It can be shown that $[dW(t)]^\alpha=0$ with $\alpha\in\mathbb{R}$ and $\alpha\ge 3$ generalizing the integer case.

Let us consider the stochastic differential equation $dX(t)=[dW(t)]^\alpha$ with $\alpha>0$. We can write the solution in the form $X(t)=X(t_0)+\int_{t_0}^t[dW(t)]^\alpha$ with the integral in the Ito sense.

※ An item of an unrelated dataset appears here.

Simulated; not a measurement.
{"material": "amorphous Sr₀.₈Si₀.₂O₁.₂ on InP", "family": "amorphous insulators on silicon, germanium and other cubic channels", "design": {"channel": "InP", "host": "Sr", "guest": "Si", "share": 0.2, "nitrogen": 0}, "what": "one periodic stack of amorphous Sr₀.₈Si₀.₂O₁.₂ and InP(001), with two interfaces", "formula": "In48Sr52O90P40Si13", "method": "A stack is periodic, with two abrupt interfaces on InP(001), and has no native oxide, interlayer, hydrogen or fixed charge. Both of the channel's faces end in In. The insulator has just enough extra anions to take the electrons of the faces' cut bonds. The insulator was melted and quenched between the faces by the learned potential PET-MAD, with every mass set to 25 u, under restraints that keep the channel whole, its back bonds free of anions, the anions apart and the film unpolarised. Then r²SCAN relaxed it for up to about eight steps at one k-point, with the channel's inner planes held, and lined up the two sides by the potentials at their atoms. The insulator's edges are medians over 6 cells of the glass alone, which PET-MAD quenched and r²SCAN relaxed. They are from PBE0 with 1/ε∞ of exact exchange, in one snapshot of PET-MAD's zero-point and 300 K vibrations. The channel's edges are HSE06's at r²SCAN's lattice, with the valence edge raised as spin–orbit coupling raises r²SCAN's. The code is our DFT code, but for the channel's lattice and spin–orbit shift and the glass's ε∞, which are VASP's.", "check_against_measurements": {"summary": "This method failed its check, against internal photoemission from one group on 12 channels and photoemission from seven groups on silicon. Between channels, a change in the insulator's conduction edge over the channel's valence edge was 0.68 eV off (root mean square), where 0.5 was allowed and predicting no change gives 0.70. A change of insulator was 0.69 eV off for electrons, against 0.64, and 0.87 for holes, against 0.92. Without silica, both were about twice as far off as predicting no change. Against internal photoemission, the conduction edges of insulators other than silica lay 0.5 eV too low on silicon, on average, and 0.5 eV too high on germanium. Barriers for holes were 0.7 eV too high on average, and Al₂O₃'s and HfO₂'s on silicon 0.9 to 2.3 eV too high. Nine of the alloy channels weren't compared, SiGe among them. The channel's gap, which the barrier for electrons subtracts, is unchecked, as are the density, the permittivity and the bonds.", "properties": {}}, "caveats": ["The potential feels no long-range field, and it sets where the ions near the interface end up, and so the interface's dipole. Melting eight pairs again in r²SCAN moved their mean barriers by up to 0.7 eV, and the standard errors leave that out.", "A stack has a gap if r²SCAN gives it over 0.3 eV at its one k-point. The others are averaged in, and the mean is unsound if they are the majority.", "By our own rule, a cell is partly crystallised if its cations' strongest Bragg peak is over half a perfect crystal's. Glassy ones have 0.15 to 0.4 of it, and some lie between.", "The hybrid's gaps of these glasses can miss those of real films by about 2 eV either way. Silica's is 9.9 eV against a measured 8.9 (Afanas'ev and Stesmans, 2000)."], "this_stack": {"electron_barrier_ev": 2.513, "hole_barrier_ev": 1.245, "r2scan_gap_at_one_k_point_ev": 1.289}, "mean_of_all_stacks": {"electron_barrier_ev": 2.122, "hole_barrier_ev": 1.636, "percent_with_a_gap": 100.0}, "partly_crystallised": false, "strongest_bragg_peak_of_the_cations": 0.228, "mean_atom_of_the_channel_faces": {"bonds_to_insulator_anions": 2.25, "bonds_to_insulator_cations": 0.125, "bonds_along_the_face": 0.0, "share_with_under_four_bonds": 0.0}, "largest_force_left_ev_angstrom": 0.216, "quench_ps": 13.8, "structure_from_learned_potential": {"lattice_angstrom": [[11.81, 0.0, 0.0], [0.0, 11.81, 0.0], [0.0, 0.0, 37.134]], "sites_fractional": [["In", 0.0465, 0.0526, 0.3992], ["In", 0.3082, 0.2598, 0.4044], ["In", 0.9953, 0.4908, 0.3899], ["In", 0.22, 0.7253, 0.393], ["In", 0.5119, 0.0038, 0.392], ["In", 0.7596, 0.2801, 0.3968], ["In", 0.4942, 0.5007, 0.3967], ["In", 0.7272, 0.7173, 0.4043], ["P", 0.1418, 0.3649, 0.3603], ["P", 0.3815, 0.127, 0.3557], ["P", 0.1237, 0.8863, 0.3596], ["P", 0.3725, 0.6286, 0.3569], ["P", 0.622, 0.3828, 0.3565], ["P", 0.8832, 0.1334, 0.3617], ["P", 0.6355, 0.8644, 0.3596], ["P", 0.8658, 0.6275, 0.3583], ["In", 0.0072, 0.2546, 0.3188], ["In", 0.2511, 0.0013, 0.3174], ["In", 0.9974, 0.7534, 0.319], ["In", 0.2478, 0.4971, 0.3182], ["In", 0.5036, 0.2527, 0.3166], ["In", 0.7563, 0.0014, 0.3202], ["In", 0.5027, 0.753, 0.318], ["In", 0.7503, 0.5033, 0.3167], ["P", 0.125, 0.125, 0.2783], ["P", 0.375, 0.375, 0.2783], ["P", 0.125, 0.625, 0.2783], ["P", 0.375, 0.875, 0.2783], ["P", 0.625, 0.125, 0.2783], ["P", 0.875, 0.375, 0.2783], ["P", 0.625, 0.625, 0.2783], ["P", 0.875, 0.875, 0.2783], ["In", 0.0, 0.0, 0.2385], ["In", 0.25, 0.25, 0.2385], ["In", 0.0, 0.5, 0.2385], ["In", 0.25, 0.75, 0.2385], ["In", 0.5, 0.0, 0.2385], ["In", 0.75, 0.25, 0.2385], ["In", 0.5, 0.5, 0.2385], ["In", 0.75, 0.75, 0.2385], ["P", 0.125, 0.375, 0.1988], ["P", 0.375, 0.125, 0.1988], ["P", 0.125, 0.875, 0.1988], ["P", 0.375, 0.625, 0.1988], ["P", 0.625, 0.375, 0.1988], ["P", 0.875, 0.125, 0.1988], ["P", 0.625, 0.875, 0.1988], ["P", 0.875, 0.625, 0.1988], ["In", 0.0, 0.25, 0.159], ["In", 0.25, 0.0, 0.159], ["In", 0.0, 0.75, 0.159], ["In", 0.25, 0.5, 0.159], ["In", 0.5, 0.25, 0.159], ["In", 0.75, 0.0, 0.159], ["In", 0.5, 0.75, 0.159], ["In", 0.75, 0.5, 0.159], ["P", 0.125, 0.125, 0.1193], ["P", 0.375, 0.375, 0.1193], ["P", 0.125, 0.625, 0.1193], ["P", 0.375, 0.875, 0.1193], ["P", 0.625, 0.125, 0.1193], ["P", 0.875, 0.375, 0.1193], ["P", 0.625, 0.625, 0.1193], ["P", 0.875, 0.875, 0.1193], ["In", 0.9972, 0.0047, 0.0806], ["In", 0.2552, 0.2427, 0.079], ["In", 0.0037, 0.5024, 0.0775], ["In", 0.252, 0.7487, 0.0784], ["In", 0.4972, 0.9969, 0.0778], ["In", 0.7532, 0.2465, 0.0803], ["In", 0.5028, 0.4976, 0.0802], ["In", 0.7543, 0.7481, 0.0775], ["P", 0.1334, 0.3726, 0.0396], ["P", 0.3638, 0.1105, 0.0364], ["P", 0.1291, 0.889, 0.0421], ["P", 0.3833, 0.6198, 0.0378], ["P", 0.6269, 0.3676, 0.0408], ["P", 0.8743, 0.1258, 0.0381], ["P", 0.6212, 0.8663, 0.0376], ["P", 0.8904, 0.6352, 0.0336], ["In", 0.9967, 0.26, 0.9999], ["In", 0.2069, 0.0059, 0.9876], ["In", 0.9873, 0.8159, 0.997], ["In", 0.2922, 0.4628, 0.0002], ["In", 0.5102, 0.226, 0.004], ["In", 0.7424, 0.0018, 0.0004], ["In", 0.525, 0.7159, 0.9952], ["In", 0.7598, 0.49, 0.0046], ["O", 0.0025, 0.7302, 0.725], ["Sr", 0.2491, 0.8039, 0.5426], ["Sr", 0.923, 0.1511, 0.8042], ["O", 0.0216, 0.4921, 0.4822], ["Si", 0.1167, 0.0785, 0.7468], ["Sr", 0.6521, 0.9848, 0.7923], ["Sr", 0.7507, 0.2478, 0.9303], ["O", 0.6333, 0.3708, 0.8932], ["Si", 0.7389, 0.0179, 0.8783], ["Sr", 0.2128, 0.5417, 0.4654], ["O", 0.2497, 0.7583, 0.4474], ["O", 0.8448, 0.8835, 0.9719], ["O", 0.4958, 0.3935, 0.7998], ["O", 0.4088, 0.3438, 0.9737], ["O", 0.0745, 0.1243, 0.5766], ["O", 0.3301, 0.1069, 0.6208], ["O", 0.8299, 0.7381, 0.6807], ["O", 0.3074, 0.2315, 0.7172], ["O", 0.4872, 0.1335, 0.7865], ["Sr", 0.9162, 0.3603, 0.7315], ["O", 0.7993, 0.0158, 0.8381], ["O", 0.1723, 0.1595, 0.425], ["Sr", 0.6747, 0.7766, 0.6375], ["Sr", 0.0122, 0.0162, 0.9175], ["O", 0.3555, 0.5556, 0.6865], ["Sr", 0.3993, 0.044, 0.7357], ["Sr", 0.4718, 0.0084, 0.5079], ["Sr", 0.8107, 0.4367, 0.4804], ["O", 0.5914, 0.3241, 0.6348], ["Sr", 0.7798, 0.4531, 0.8572], ["Sr", 0.5191, 0.9894, 0.9309], ["O", 0.008, 0.5959, 0.6703], ["Sr", 0.262, 0.2338, 0.9387], ["O", 0.174, 0.3047, 0.6632], ["O", 0.3185, 0.447, 0.899], ["O", 0.6434, 0.588, 0.9733], ["O", 0.2386, 0.9066, 0.8135], ["O", 0.4849, 0.2042, 0.5358], ["O", 0.5957, 0.615, 0.4256], ["Sr", 0.0347, 0.0176, 0.5203], ["O", 0.5036, 0.9278, 0.6837], ["Sr", 0.0212, 0.4257, 0.6373], ["O", 0.8359, 0.6162, 0.8907], ["Sr", 0.3632, 0.6267, 0.6258], ["O", 0.3212, 0.0308, 0.9456], ["O", 0.8922, 0.3759, 0.4198], ["O", 0.457, 0.8017, 0.5143], ["O", 0.7138, 0.9885, 0.6593], ["O", 0.8073, 0.7897, 0.4471], ["O", 0.7081, 0.7888, 0.7959], ["O", 0.5677, 0.6279, 0.6753], ["Sr", 0.7277, 0.1698, 0.5293], ["O", 0.9142, 0.3389, 0.8979], ["Sr", 0.555, 0.356, 0.5771], ["Si", 0.2667, 0.4794, 0.5485], ["O", 0.6321, 0.0903, 0.4761], ["O", 0.3222, 0.2479, 0.8675], ["Sr", 0.5365, 0.6673, 0.5539], ["Si", 0.0077, 0.301, 0.8679], ["O", 0.5149, 0.7925, 0.9462], ["O", 0.4904, 0.6195, 0.7426], ["O", 0.2166, 0.6304, 0.7776], ["O", 0.7919, 0.2463, 0.7669], ["O", 0.6425, 0.1254, 0.4072], ["O", 0.9985, 0.0147, 0.7567], ["Sr", 0.0265, 0.5833, 0.5404], ["Sr", 0.5135, 0.4779, 0.9324], ["O", 0.1417, 0.3816, 0.7314], ["O", 0.2274, 0.7755, 0.6098], ["Si", 0.5915, 0.1771, 0.4452], ["O", 0.8217, 0.0753, 0.9081], ["O", 0.4532, 0.1909, 0.4441], ["O", 0.6174, 0.0861, 0.8779], ["Sr", 0.2175, 0.0843, 0.8405], ["Sr", 0.7384, 0.2014, 0.6499], ["O", 0.7157, 0.8855, 0.8891], ["O", 0.7983, 0.1806, 0.5889], ["O", 0.1594, 0.1525, 0.7815], ["Sr", 0.7011, 0.4763, 0.6603], ["O", 0.1298, 0.3627, 0.8808], ["Sr", 0.8288, 0.794, 0.5333], ["Si", 0.2356, 0.5205, 0.9277], ["Sr", 0.4575, 0.7514, 0.4548], ["Sr", 0.2789, 0.1691, 0.5615], ["Sr", 0.8398, 0.7931, 0.8417], ["O", 0.1758, 0.4284, 0.9548], ["O", 0.4462, 0.9404, 0.4383], ["Sr", 0.45, 0.3372, 0.4896], ["O", 0.3658, 0.4166, 0.4278], ["O", 0.7991, 0.5905, 0.5291], ["Si", 0.6191, 0.9986, 0.6922], ["O", 0.5355, 0.4264, 0.705], ["O", 0.6743, 0.5434, 0.5893], ["Sr", 0.1294, 0.8204, 0.7665], ["Si", 0.1804, 0.8332, 0.8456], ["Sr", 0.6014, 0.2886, 0.7525], ["O", 0.8304, 0.9884, 0.5208], ["O", 0.4962, 0.7693, 0.6034], ["Sr", 0.382, 0.9136, 0.6315], ["Sr", 0.4069, 0.5879, 0.8004], ["O", 0.9638, 0.3555, 0.8304], ["O", 0.0368, 0.7908, 0.5204], ["Sr", 0.7309, 0.7433, 0.9329], ["O", 0.871, 0.3743, 0.9764], ["O", 0.2732, 0.3845, 0.5156], ["Sr", 0.1237, 0.585, 0.8345], ["O", 0.0895, 0.1716, 0.7131], ["Sr", 0.9522, 0.2804, 0.5628], ["O", 0.0957, 0.1459, 0.9681], ["Sr", 0.0129, 0.7608, 0.4562], ["Sr", 0.316, 0.3073, 0.7791], ["Sr", 0.4298, 0.2607, 0.6644], ["Sr", 0.0462, 0.2976, 0.4623], ["O", 0.2587, 0.009, 0.5157], ["O", 0.6252, 0.1188, 0.9737], ["O", 0.0973, 0.6146, 0.4133], ["O", 0.5787, 0.1318, 0.6983], ["Sr", 0.9687, 0.5057, 0.9313], ["O", 0.8436, 0.557, 0.7215], ["Sr", 0.021, 0.7727, 0.6301], ["Si", 0.7745, 0.5016, 0.5625], ["O", 0.913, 0.233, 0.5005], ["Si", 0.9192, 0.6511, 0.7004], ["O", 0.3292, 0.5874, 0.9517], ["O", 0.1625, 0.4495, 0.5759], ["O", 0.2066, 0.9871, 0.7314], ["O", 0.8957, 0.4765, 0.5826], ["Si", 0.1814, 0.2781, 0.7059], ["O", 0.8677, 0.3442, 0.6691], ["O", 0.2611, 0.7292, 0.8586], ["O", 0.0574, 0.7826, 0.8304], ["Sr", 0.5283, 0.2508, 0.8456], ["O", 0.8397, 0.8024, 0.5951], ["O", 0.7293, 0.3871, 0.5406], ["O", 0.2654, 0.4361, 0.829], ["O", 0.0383, 0.1672, 0.8656], ["Si", 0.4846, 0.5562, 0.7036], ["O", 0.3923, 0.4962, 0.568], ["O", 0.996, 0.9592, 0.6512], ["Sr", 0.2621, 0.7879, 0.9228], ["Sr", 0.6765, 0.7143, 0.7385], ["O", 0.237, 0.6002, 0.528], ["O", 0.1065, 0.8727, 0.9588], ["Sr", 0.8699, 0.0004, 0.6025], ["Sr", 0.8059, 0.993, 0.4571], ["O", 0.656, 0.3005, 0.4498], ["Sr", 0.2485, 0.9771, 0.453], ["Sr", 0.8903, 0.9288, 0.7053], ["O", 0.6803, 0.9441, 0.7281], ["O", 0.0218, 0.9746, 0.4487], ["Sr", 0.1798, 0.576, 0.7189], ["Si", 0.2617, 0.3704, 0.8661], ["O", 0.1423, 0.5987, 0.9094], ["Sr", 0.1332, 0.1032, 0.6419], ["O", 0.1587, 0.9209, 0.8795]]}, "structure_after_r2scan": {"lattice_angstrom": [[11.81, 0.0, 0.0],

Then, we have to evaluate this integral with the sum \begin{equation} S_n=\sum_{k=1}^n[W(t_k)-W(t_{k-1})]^\alpha. \end{equation} The power of the Brownian process can be evaluated in the following way \begin{equation} [W(t_k)-W(t_{k-1})]^\alpha = [(1+W(t_k)+W(t_{k-1}))-1]^\alpha= \end{equation} \begin{equation} (-1)^\alpha\sum_{l_1=0}^\infty\left(\begin{array}{c} \alpha \\ l_1 \end{array}\right)(-1)^{l_1}(1+W(t_k)+W(t_{k-1}))^{l_1}= \end{equation} \begin{equation} (-1)^\alpha\sum_{l_1=0}^\infty\sum_{l_2=0}^\infty\left(\begin{array}{c} \alpha \\ l_1 \end{array}\right)\left(\begin{array}{c} l_1 \\ l_2 \end{array}\right)(-1)^{l_1} [W(t_k)-W(t_{k-1})]^{l_2} \end{equation} provided $|W(t_k)-W(t_{k-1})|<1$. Now, we can use stochastic calculus to remove powers higher than 2 and it is easy to see that \begin{equation} S_n=(-1)^\alpha\sum_{k=1}^n\sum_{l_1=0}^\infty\left(\begin{array}{c} \alpha \\ l_1 \end{array}\right)(-1)^{l_1}- (-1)^\alpha\sum_{l_1=0}^\infty\left(\begin{array}{c} \alpha \\ l_1 \end{array}\right)l_1(-1)^{l_1}\sum_{k=1}^n[W(t_k)-W(t_{k-1})]+ \end{equation} \begin{equation} (-1)^\alpha\sum_{l_1=0}^\infty\left(\begin{array}{c} \alpha \\ l_1 \end{array}\right)\frac{l_1(l_1-1)}{2}(-1)^{l_1} \sum_{k=1}^n[W(t_k)-W(t_{k-1})]^2. \end{equation} So, we have the required expansion with coefficients \begin{eqnarray} \mu_0&=&\sum_{l_1=0}^\infty\left(\begin{array}{c} \alpha \\ l_1 \end{array}\right)(-1)^{l_1} \nonumber \\ \mu_1&=&\sum_{l_1=0}^\infty\left(\begin{array}{c} \alpha \\ l_1 \end{array}\right)l_1(-1)^{l_1} \nonumber \\ \mu_2&=&\sum_{l_1=0}^\infty\left(\begin{array}{c} \alpha \\ l_1 \end{array}\right)\frac{l_1(l_1-1)}{2}(-1)^{l_1} \end{eqnarray} Now we see immediately that $\mu_0=\left.(1-x)^\alpha\right|_{x=1}=0$. Besides, we get immediately the result that, for any real $\alpha\ge 3$, we have again $[dW(t)]^\alpha=0$ as in this case the coefficients are all zero when $\mu_1$ and $\mu_2$ are evaluated thorugh Abel summation. Finally, when $0<\alpha<1$ both the coefficients $\mu_1$ and $\mu_2$ are divergent and maybe no meaning can be attached to them (I have in mind summable divergent series here, any suggestion is greatly appreciated).